As you know, in the world of surveillance, we have lost our freedom, doesn’t matter what country you live in but as an American we have the fear of the NSA and big “GOV”.
Some of us for years have said they could do this and that, of course we have been labeled: tin foil hatters; paranoid schizos; libertarians and that’s far from the truth thanks to recent leaks in the past year. We’ve been right but the sad part is? I wish it wasn’t true. I’ve lost respect for these agencies that I always had the highest regards for, it’s like finding out your favorite superhero is a D.A.R.E. dropout who chain smokes, beats his ex-wife who’s locked in a storage container under 20 Ft. of concrete in an abandoned farm… To say the least, I am sad.

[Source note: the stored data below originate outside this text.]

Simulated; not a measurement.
{"formula": "C8H2Cu2N12O", "space_group": "C2/c", "property": "Bader charges", "method": {"name": "r²SCAN+rVV10, with Bader's analysis of the density", "program": "our DFT code", "known_error": "In our tests on over 100 crystals, our DFT code's and VASP's mean charges of an element differed by 0.01 e in the median, and by about 0.3 e at most, in perchlorates, where our DFT code's match a calculation with all the electrons."}, "notes": ["Sites are numbered by element in the order of the structure's list, and are given only where an element's atoms differ by 0.05 e or more.", "A Bader charge is not an oxidation state: in a salt it's usually smaller, and in an alloy it also counts how the atoms share the space.", "Our own script averages the atoms' charges, and gives any maximum of the density on a bond between two like atoms of a non-metal or metalloid to those atoms.", "The remaining notes are on the crystal's structure and ground state.", "Without a U, the gap in r²SCAN+rVV10 of a compound with moments on an open d shell can be several times too narrow.", "r²SCAN+rVV10 can choose the wrong magnetic order, or give one to a crystal that really has none."], "caution": "The crystal's structure or ground state is in some doubt; see the notes after the results.", "structure": {"cell": {"a": 21.516, "b": 6.778, "c": 8.756, "beta": 99.92}, "sites": [["Cu", "4a", 0, 0, 0], ["Cu", "4c", 0.25, 0.25, 0], ["C", "8f", 0.0602, 0.3703, 0.1703], ["C", "8f", 0.1306, 0.4531, 0.8487], ["C", "8f", 0.1342, 0.0918, 0.4602], ["C", "8f", 0.2076, 0.1512, 0.3053], ["O", "4e", 0, 0.8665, 0.25], ["N", "8f", 0.0372, 0.2452, 0.0887], ["N", "8f", 0.0784, 0.4786, 0.7552], ["N", "8f", 0.0873, 0.1058, 0.5101], ["N", "8f", 0.1741, 0.4112, 0.9421], ["N", "8f", 0.1882, 0.0641, 0.4193], ["N", "8f", 0.2313, 0.2215, 0.2083], ["H", "8f", 0.0349, 0.2252, 0.7502]], "relaxed_in": "r²SCAN+rVV10", "starting_structure": "a measured one from the Crystallography Open Database"}, "values": {"mean_charges_e": {"Cu": 1.3, "C": 1.82, "O": -1.2, "N": -1.43, "H": 0.61}, "charges_of_unlike_sites_e": {"N1": -1.38, "N2": -1.54, "N3": -1.37, "N4": -1.38, "N5": -1.52, "N6": -1.38}, "mean_basin_volumes_Å3": {"Cu": 9.3, "C": 7.1, "O": 15.7, "N": 18.1, "H": 2.1}}, "ground_state": {"method": "r²SCAN+rVV10", "program": "our DFT code", "energy_above_hull_meV_per_atom": 391, "magnetic_order": "ferromagnetic", "kind_of_order_is_decided_in_this_method": false}, "notes_on_the_results": {"notes": ["The remaining notes are on the crystal's structure and ground state.", "The magnetic order is undecided, since the lowest states are too close to rank with confidence.", "The gap depends on the order: in r²SCAN+rVV10 and on the same k-points, another state, with opposed spins and no net moment, has a gap that is 0.18 eV wider."]}, "run_times": {"this_property": ["Our DFT code, r²SCAN+rVV10 single point with Bader charges (50 atoms, 72 k-points, spin-polarised): 96 s on 16 vCPUs (AMD EPYC)."]}}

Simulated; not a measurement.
{"formula": "CaAgO2", "space_group": "Pmma", "property": "band gap", "method": {"name": "HSE06, without phonons or spin–orbit coupling", "program": "dft", "known_error": "In our tests HSE06 closed several narrow gaps, of up to 0.3 eV, and an optical one of 0.75 eV. A zero can also be false where the real crystal has a lower symmetry."}, "notes": ["The calculation keeps the crystal's symmetry, so it could miss a gap that needs orbitals or charges to order, or atoms to pair."], "caution": "The crystal's structure or ground state is in some doubt; see the notes after the results.", "values": {"band_gap_eV": 0.0}, "structure": {"cell": {"a": 6.863, "b": 4.54, "c": 3.414}, "sites": [["Ag", "2a", 0, 0, 0], ["Ca", "2f", 0.25, 0.5, 0.4976], ["O", "2b", 0, 0.5, 0], ["O", "2e", 0.25, 0, 0.3599]], "relaxed_in": "r²SCAN", "starting_structure": "a calculated one from the Alexandria database"}, "ground_state": {"method": "r²SCAN", "program": "dft", "energy_above_hull_meV_per_atom": 7, "band_gap_eV": 0.0, "magnetic_order": "none"}, "notes_on_the_results": {"notes": ["The remaining notes are on the crystal's structure and ground state.", "The crystal lies 7 meV per atom above another structure of this formula, one built by analogy with a form of SrAgO₂, in space group C2/m.", "By the formula's charges, there are holes on its Ag or its anions, which r²SCAN may spread too far. So the real crystal may have moments or a gap, as most other salts with such holes do in our calculations."]}, "run_times": {"this_property": ["HSE06 single point with band energies (8 atoms, 128 k-points, bands at 9 k-points): 14 s on 16 vCPUs (AMD EPYC).", "HSE06 single point (8 atoms, 128 k-points): 13 s on 16 vCPUs (AMD EPYC).", "Together these used 7.2 vCPU-minutes."]}}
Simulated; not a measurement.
{"formula": "Ba2In7Si", "space_group": "P-4m2", "property": "relaxed structure and formation energy", "method": {"name": "r²SCAN", "program": "dft", "known_error": "On alloys and other crystals with few anions or none in our tests, it missed measured formation enthalpies by 0.05 eV per atom and volumes by 1.5% on average. Its competing phases and elements may have used any of our builds. Put on one zero, their energies agreed within 0.13 meV per atom in nine of ten, but about one magnetic run in fifty ended in another state."}, "notes": ["A learned potential took the relaxation's first steps, and DFT finished it. No distortion of lower symmetry was looked for, except any that an order of spins or orbitals brings, so the crystal may be unstable against one.", "The hull is built from a list of measured and predicted phases of these elements, in the same method. Most of those were relaxed by a learned potential and then loosely by DFT, which in a few left the potential's cell as it was.", "The states at the Fermi level are averaged over about 0.1 eV.", "A label such as In1 counts that element's sites, in the structure's order.", "The formation energy is relative to bcc Ba, tetragonal In and diamond Si.", "Our list of phases has no other structure of this formula, so none was compared."], "values": {"formation_energy_eV_per_atom": -0.419, "energy_above_hull_meV_per_atom": 64, "cohesive_energy_eV_per_atom": 2.97, "band_gap_eV": 0.0, "states_at_fermi_level_per_eV_per_atom": 0.24, "unenhanced_sommerfeld_coefficient_mJ_per_K2_per_mol_of_atoms": 0.56, "density_g_per_cm3": 6.25, "volume_Å3_per_atom": 29.38, "magnetic_order": "none", "dimensions_of_bonding": 3, "is_polar": false, "nearest_neighbours_Å": {"In–In": 2.84, "In–Si": 2.87, "Ba–In": 3.75}, "neighbours": {"Ba": "14 In at 3.75 to 3.95 Å and 2 Si at 3.75 Å", "In1 and In2": "8 In (4 at 2.97 and 4 at 3.55 Å) and 4 Ba at 3.95 Å [distorted cuboctahedron]", "In3": "4 In at 2.87 Å, 4 Si at 3.55 Å and 4 Ba at 3.75 Å", "In4": "3 In (1 at 2.84 and 2 at 2.87 Å), 2 Si at 2.87 Å and 4 Ba at 3.81 Å", "In5": "5 In (1 at 2.84 and 4 at 2.97 Å) and 4 Ba at 3.84 Å", "Si": "4 In at 2.87 Å and 4 Ba at 3.75 Å [4 more In at 3.55 Å]"}, "lowest_mixture_of_other_formulas": [{"formula": "BaIn4", "space_group": "I4/mmm", "share_of_atoms": 0.875, "formation_energy_eV_per_atom": -0.513, "structure_is_from": "the Materials Project"}, {"formula": "BaSi2", "space_group": "Pnma", "share_of_atoms": 0.075, "formation_energy_eV_per_atom": -0.456, "structure_is_from": "the Materials Project"}, {"formula": "Si", "share_of_atoms": 0.05}], "energy_above_that_mixture_meV_per_atom": 64}, "structure": {"cell": {"a": 5.019, "c": 11.667}, "sites": [["Ba", "2g", 0, 0.5, 0.2612], ["In", "1a", 0, 0, 0], ["In", "1b", 0.5, 0.5, 0], ["In", "1c", 0.5, 0.5, 0.5], ["In", "2g", 0, 0.5, 0.62], ["In", "2g", 0, 0.5, 0.8638], ["Si", "1d", 0, 0, 0.5]], "relaxed_in": "r²SCAN", "before_relaxation": {"source": "a guess, made by putting other elements into a known structure and scaling its cell", "space_group": "P-4m2", "cell": {"a": 5.057, "c": 11.555}, "sites": [["Ba", "2g", 0, 0.5, 0.2596], ["In", "1a", 0, 0, 0], ["In", "1b", 0.5, 0.5, 0], ["In", "1c", 0.5, 0.5, 0.5], ["In", "2g", 0, 0.5, 0.62], ["In", "2g", 0, 0.5, 0.8653], ["Si", "1d", 0, 0, 0.5]]}}, "notes_on_the_results": {"notes": ["No moments survive from a start with parallel spins."]}, "run_times": {"relaxation_and_ground_state": ["The learned potential PET-MAD, first guess at the structure, which DFT may not use (10 atoms): 10 s on 4 vCPUs (Intel Xeon).", "r²SCAN single point, 4 runs (10 atoms): from 11 s (100 k-points, light settings) to 23 s (294 k-points) on 4 vCPUs, summing to 71 s.", "r²SCAN relaxation (10 atoms, 128 k-points, 5 steps): 8 s on 16 vCPUs (AMD EPYC).", "r²SCAN single point with band energies (10 atoms, 144 k-points, bands at 102 k-points): 16 s on 16 vCPUs (AMD EPYC).", "Together these used 12 vCPU-minutes."]}}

That being said, we as citizens of the Internet must not only fight against being spied upon but really just prevent attackers who want our data that will actually use our data immediately against us, opposed to sometime in the possible future. Which if you haven’t paid attention, I am betting you haven’t, SSL (Hint: The lock you’re supposed to see on “Secure checkout” from eBay, Microsoft, Amazon…?) is the process of pairing two communications together to share a set of data via a Packet. Ideally, if setup right (we’ve seen otherwise), that data transferred is supposed to be merely “IMPOSSIBLE” to MITM attack it or be stored on a server.
So what can you do besides beg these companies to upgrade? We’ll, Google is attempting to go in another direction but really we can do one thing right now that is FREE and available to ALL. It’s called DNSCrypt. This will help on the local level make sure the communications aren’t tampered or intercepted (on the local level at least).
How do you get started? I will assume you’re on Windows (other tutorials are coming and videos now on YouTube – TechMeShow), so download the free edition from the DNSCrypt Site. Now follow the below steps:
- Locate the download (Right-Click the ZIP file and go to Properties and click “Unblock”); Now Unzip the archive (somewhere you’ll never delete or remove).
- Open a Command Prompt (Windows Key + R, type cmd & press enter or OK). Now type cd and type the Path to where the files you unzipped are.
Hint: If you unzipped to Downloads (defaults to your Account on Win7-8), you’d type: cd Downloads/dnscrypt-proxy-win32-full-1.3.3\dnscrypt-proxy-win32-full\bin.
- Lets test the file, go forth and type dnscrypt-proxy.exe and press enter. If it shows “Proxying”, you’re good (see sample).
Setup Network Adapter
- Open a Folder or right-click your Ethernet/Wi-Fi Adapter in the bottom right near your clock.
- Navigate to Control Panel\Network and Internet\Network Connections.
- Find your Adapter, mine is Wi-Fi. Right-Click it and go to Properties.
- In the Protocols list, find “TCP/IPv4″ and click Properties.
- In the second option for DNS, click “Use the following DNS…”.
- First field, type 127.0.0.1 (can’t use periods, match each number with some box shown).
- Press Ok; Now press Close. You’re Done!
How do you know it worked? If you can visit .bit sites like http://okturtles.bit or .dns, you’re good to go. You can also tell by going into your command prompt, and type ipconfig/all and look at your DNS, it should be encrypted.
This is safety for yourselves, when you can’t trust must encryption or security.